Recently, I was out and about reading my Kindle when someone asked me how I liked it. I enthusiastically replied that I liked it quite a bit, much more than I thought I would. The person shook their head and said, “But there’s something about the feel of a book.”

 I don’t disagree, but here’s the thing; the revolution will happen whether we want it to or not. How many of us out there said we’d never buy a Blackberry, iPod or DVD player? Can you imagine still sitting in your house with a beeper, Sony Discman and a VCR?

I certainly never thought I’d buy a Kindle. I was a book person dammit! I worked in a bookstore for over five years and my bookshelves are crammed with more books than I’ll read in this lifetime or the next. I believed in the purity and sanctity of the paper page and there’d be no prying books out of my cold, dead fingers.

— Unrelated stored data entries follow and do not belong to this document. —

compound & theory & minimum distance across the interface d_min [Å] \\
\hline
GaSe (0001) [P6_3/mmc] grown on cubic CsHgF3 (100) & ML-r²SCAN+rVV10 & 2.8 \\
rhombohedral Sb (0001) grown on bcc Nb (100), fit 4 & ML-r²SCAN+rVV10 & 2.8 \\
hcp Os (0001) grown on monoclinic Cu2SiSe3 (010) & ML-r²SCAN+rVV10 & 2.4 \\
cubic AlAs (110) grown on tetragonal HfO2 (101) & ML-r²SCAN+rVV10 & 1.8 \\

# Properties predicted by machine learning for real and hypothetical materials

Cu3Au(111) on KBr(001) (rock salt structure) by ML-r2SCAN+rVV10 with HSE06 band edges -> n-type barrier height 2.59 eV
monoclinic Ca2OBr2 (space group P2_1/c) by ML-HSE06, on the structure from r2SCAN+U -> high-frequency dielectric constant 3.26
monoclinic strontium aluminum nickel oxide (Sr7Al2Ni7O17) (space group C2), (20-1) slab by ML-r2SCAN -> ionization energy 3.70 eV
Ag2In2GeO6 (space group C2/m), at 300 K by ML-r2SCAN -> k_L (no isotope scattering) 9.9 W m⁻¹ K⁻¹
H in Ta at 650 K by ML-r2SCAN -> segregation free energy at grain boundaries (ΔF_seg) -0.61 eV
amorphous Ge25Sb20Te34Se21 (at.%) by ML-HSE06 (remark: a learned potential made the glass) -> predicted gap without tail states 1.42 eV
amorphous (TeO2)0.798(GeO2)0.138(Nb2O5)0.037(Lu2O3)0.027 by ML-r2SCAN with HSE06's shift (remark: a learned potential made the glass; this method failed a lab check) -> predicted Tauc gap 3.68 eV
Rh, dilute Zr solute by ML-r2SCAN -> heat of solution ΔH_sol from the pure element -2.34 eV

| crystal | space group | method | surface energy [J/m²] |
|---|---|---|---|
| Co<sub>10</sub>Mo<sub>4</sub>Sc<sub>4</sub>TiZr (10-11) | R-3m, rhombohedral | ML-r2SCAN | 2.39 |
| Ir<sub>6</sub>La<sub>4</sub>O<sub>19</sub> (110) | I23, cubic | ML-r2SCAN | 1.40 |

Well, when I decided I would be uploading my books to Kindle, I pretty much had to get with the program and buy one. And I’m glad I did. I can check out books from the public library, download audio books, magazines and newspapers. When I signed up for Joy Fielding’s class, we were all instructed to read three of her books beforehand, as they would be discussed. I already owned two of them, but couldn’t find the third at any of the four bookstores I went to (not even at the library). Rather than put it on special order, I bought the eBook version from the comfort of my couch.


Easy breezy.

The fact is, I still buy physical books. Quite a few of them. In the past three months alone, I’ve purchased Andy Cohen’s “Most Talkative,” “Skinnydipping” by Bethenny Frankel, Gillian Flynn’s “Gone Girl,” and over the weekend, I happened upon a rare books dealer where I purchased a perfectly trashy-sounding book from 1966 called “Doctors’ Wives” that I look forward to toting to the beach.

I’ll still ask my family for books as gifts for Christmas and Birthdays. I’ll still reread my paperback copies of “Catcher in the Rye” and “Their Eyes Were Watching God,” as I’ve done several times over the years. But the truth is, technology is inevitable, as we’ve seen in virtually every other aspect of entertainment. The train is speeding down the track and we can either get on or let it pass us by. Books are the last frontier to be conquered by technology.

Just think—in the next 20 years, people might be saying, “But there’s something about the feel of a Kindle.”